CO₂ emissions are a critical environmental concern driving global climate change, particularly the rise in Earth's average temperatures. Therefore, reducing CO₂ release into the atmosphere is essential. One promising solution for capturing and removing CO₂ from industrial gas streams is the use of absorption columns with amine-based solutions. In this study, an amine absorption column in a petrochemical plant was investigated. The column consists of two sections with different diameters: The column’s upper section features a smaller diameter, while the lower section is broader. The column receives lean amine at its uppermost section, with semi-lean amine being fed where the diameter changes. Nanofluid solutions containing Al₂O₃, SiO₂, and TiO₂ nanoparticles were utilized.

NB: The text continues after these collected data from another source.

BaCuGe3 (I4mm)

BaCuGe3 was built from BaCuSn3 (I4mm) by replacing Sn by Ge.

Structure relaxed by r2SCAN in a DFT program. Relaxed separately: PBEsol.

Computing times, on virtual CPUs of a shared AMD EPYC server
Method | k-points | One run
r2SCAN | 8×8×8 | 49 s on 1 CPU
PBEsol | 8×8×8 | 37 s on 1 CPU
r2SCAN+SOC | 8×8×8 | 2.3 min on 1 CPU
HSE06 | 7×7×7 | 72 s on 4 CPUs
One run is the wall time to compute the 5-atom cell from scratch, at fixed geometry with those k-points, plus any analysis of its bands, orbitals and charges, which differs between methods.

The plasma energy is the unscreened one, from the bands' slopes on the Fermi surface, which was sampled on a fine grid of its own, and not on the k-mesh. It is not the plasmon's energy, which is shifted by transitions between bands. Among metals that have been measured, Drude fits to optical data mostly come within 10% of such values for simple and noble metals. They are up to about 40% lower for transition metals and their compounds, and lower still for strongly correlated ones. The mean over directions is a root mean square, and can be far from the value in any one direction: here the values in the basal plane and along c differ by a factor of up to 2.7. The resistivity is only the part that phonons cause in a perfect, ordered crystal, by the Boltzmann equation with harmonic phonons and no thermal expansion. In tests, half of 74 compounds measured 1.1 to 2 times r2SCAN's value, or 1.2 to 2.1 times PBEsol's, in part from their defects. A quarter measured more, carbides often several times as much, and a few about a third less than was computed. The mean over directions is the inverse of the mean conductivity, and is near a polycrystal's value.

data_BaCuGe3
_symmetry_space_group_name_H-M 'I4mm'
_symmetry_Int_Tables_number 107
_cell_length_a 4.553
_cell_length_b 4.553
_cell_length_c 10.222
_cell_angle_alpha 90
_cell_angle_beta 90
_cell_angle_gamma 90
loop_
_atom_site_label
_atom_site_fract_x
_atom_site_fract_y
_atom_site_fract_z
Cu1 0 0 0.6484
Ge1 0 0 0.3962
Ge2 0 0.5 0.2548
Ba1 0 0 0.0044

Formation energy (eV/atom): r2SCAN gives −0.365, PBEsol gives −0.419
Volume per atom (Å³): r2SCAN gives 21.19, PBEsol gives 20.48
Resistivity from phonons at 300 K (mean over directions), in μΩ cm: r2SCAN gives 15.1, PBEsol gives 13.3
Drude plasma energy (mean over directions), in eV: r2SCAN gives 4.89, PBEsol gives 4.88

It has no band gap in r2SCAN. It has none in HSE06 either.

At 0 K, r2SCAN finds no imaginary vibration in a supercell of 135 atoms.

The flow rates of both amine streams were kept constant, while the inlet gas flow rates were set at 215, 161, and 140 tons per hour. Nanofluids with weight concentrations of 0.03, 0.05, and 0.1 wt% and particle sizes of 20, 50, and 80 nanometers were considered. The study focused on analyzing CO₂ concentration profiles along the column, mass transfer coefficient, absorption efficiency and pressure drop in the presence of amine and nanofluid solutions. Results show elevated gas velocities correlate with diminished CO₂ removal performance in all cases. Also, the numerical simulation results indicate that increasing wt% leads to higher CO₂ absorption efficiency and mass transfer coefficient. Furthermore, comparison between nanoparticles of different sizes shows that smaller particles exhibit better performance.